Task statement: According to the passage about the egg incident involving Mr. Yanukovych, what percentage of the Ukrainian electorate believed, in the latest surveys, that the scandal had been a political campaign ruse?

Document passage:

Film footage of the incident as shown on the pro-Yushchenko television station, Channel 5, has not conclusively proved what, other than a single egg, hit the Ukrainian prime minister. His reaction, however, was quite clear: first he received the hit; then he looked down, noticed the yellow splatter on his suit coat and fell backwards to the ground.

Mr. Yanukovych may well have been the victim of an act of retribution by a young student angered by the poisoning of his preferred presidential candidate, but it may also be that earlier in his life Mr. Yanukovych had studied Stanislavsky's "method acting" techniques and was finally able to put them to good use in trying to show the Ukrainian public that he, too, was a victim, although the public soon let him know they weren't certain ofwhat he was a victim.

After retreating to Kyiv, the presidential hopeful undoubtedly read the results of the latest surveys, which showed that 72 percent of the Ukrainian electorate believed that the egg scandal in Ivano-Frankivsk had been a political campaign ruse perpetrated by the Yanukovych campaign team.

National Deputy Mykola Tomenko, who is an official in the campaign of Viktor Yushchenko, went further, saying the events of that day had all the designs of a new, harsher strategy designed by Russian public relations experts, who have replaced the campaign team headed by Serhii Tyhypko. Mr. Tomenko said that Mr. Tyhypko is now Mr. Yanukovych's chief election tactician in name only - this, after he couldn't close the popularity gap between his own candidate and Mr. Yushchenko.

Many political pundits within Ukraine believe that Mr. Yanukovych's initial campaign strategy remains, however, although the tactics may become more crude and overt as election day nears. They suggest that the goal remains to position Mr. Yanukovych as the only truly experienced, pragmatic and level-headed candidate within a pack of extremists, opportunists and power hungry types.

Source material:
Relaxed structures: Cu6Sn5 with Ag on 5 of 12 Cu sites

The cell and atoms relaxed within their starting symmetry. The learned potential PET-MAD chose the sites of any additives.

The crystal (Ag5Cu7Sn10), relaxed in r2SCAN:
{"group": "P-1", "cell": {"a": 6.872, "b": 6.908, "c": 10.185, "alpha": 81.02, "beta": 81.47, "gamma": 65.5}, "sites": [["Ag", "1a", 0, 0, 0], ["Ag", "2i", 0.1961, 0.1996, 0.6047], ["Ag", "2i", 0.3887, 0.4111, 0.1991], ["Cu", "1b", 0, 0, 0.5], ["Cu", "2i", 0.1614, 0.8327, 0.2441], ["Cu", "2i", 0.1874, 0.198, 0.1096], ["Cu", "2i", 0.4226, 0.3743, 0.7046], ["Sn", "2i", 0.0598, 0.381, 0.8604], ["Sn", "2i", 0.1764, 0.7945, 0.7381], ["Sn", "2i", 0.2476, 0.5736, 0.4724], ["Sn", "2i", 0.3562, 0.0394, 0.351], ["Sn", "2i", 0.4625, 0.7868, 0.0412]]}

Result of this task: 72 percent